A brand style guide establishes the visual building blocks of your brand. It provides clear instructions and parameters for how your brand should appear across a range of mediums, from the web to print to broadcast.

The guide might also reference tone, word use, grammar and point-of-view, but its primary purpose to outline the rules for visual display of your brand and logo across all platforms.

Cleveland brand style guide experts at Go Media know the creation of a unifying style guide is essential to ensure branding is always consistent and correct. Without it, you risk sending customers and followers mixed messages that can undermine your message and valuation.

You have worked hard to establish your business. Your brand is the face of that dedication. It projects your corporate identity and influences how the company is viewed by clients, customers, partners and the industry. The last thing you want to do is dilute your message with inconsistent branding.

Brand style guides should be not only created but kept timely and in the hands of all departments and outside sources that may be helping to build the brand. For example, if you outsource content writing or social media marketing, you'll want to make sure they have access to your latest brand style guide.
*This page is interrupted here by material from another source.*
First-principles data

1. Zr₃Au₆Fe₂Co in C2/m, No. 12: HSE06 hybrid DFT lowest ω_opt(Γ) (< 0 if imaginary) 50.64 cm-1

The guide will specify for all marketing and content material the use of:

  • Logo. Define and give clear examples. There may be more than one acceptable version. You'll want to specify which are appropriate for certain mediums. For example, if you may indicate the pared-down version of the original for mobile applications, or a more elaborate variation a print advertisement. You'll also want to indicate how it should be used in full color, versus how it will look in black-and-white or a larger placement versus a tiny one. There should also be specifications for when a tagline is used and what it's placement, size, color and relationship to the logo should be.
  • Color. It's not as simple as indicating, "red and blue." There are 58 varieties of red and 65 different options for blue. (Is it Scarlet or more of a Ruby?) The best way to simplify this is to identify the RGB and HEX color values in the pallet. The brand style guide will identify which colors should be primary and secondary and which can be used as accents.
  • Typography. This is an essential aspect of any brand - and it must be consistent. Two variations of an ad could use the exact same language but with different typefaces - and the result would be two contrasting messages. In addition to font families, it's critical to spell out acceptable sizing, line spacing, kerning and variations of color for different content types. You'll also want to identify the header text, the sub-heads, the block quotes, the labels, the citations and any other specifications about formatted text.
  • Layout. The design of your website, advertisement, banner or mobile app was an investment of time and money. We help preserve that. Our brand style guide experts specify how and where all elements are positioned on a page or other medium and how they are going to relate to each other. Considerations of grid patterns, margins, padding and gutters are all going to be important, and examples in the style guide should clearly show how it's all going to look from platform to platform.
  • Icons and Graphics. If you use icons or graphics, you may need to indicate the size, dimensions and styles that are important. Graphic designers may even create custom icons or graphics for your page.
  • Links - You can specify the style and color for all buttons and links to be used on your web page.
  • Visual Hierarchy. Define what your headers, images, titles, paragraphs and other elements will be and provide examples. It can also be helpful to offer an explanation for why the designated hierarchy matters on the site.
  • Photography/ Imagery.  Images are among the most prominent features of your branding. Unfortunately, too many people cheapen the look and feel of their brand with stock art that is uninspired, inconsistent or outright bad. The art director can help you decide on the specifics. For example, you may want to make sure your photos and imagery reflect a diverse client demographic. You may want images to be in sharp focus. You may want all real people or only stock images. These are all decisions with which our Go Media Art Director can help.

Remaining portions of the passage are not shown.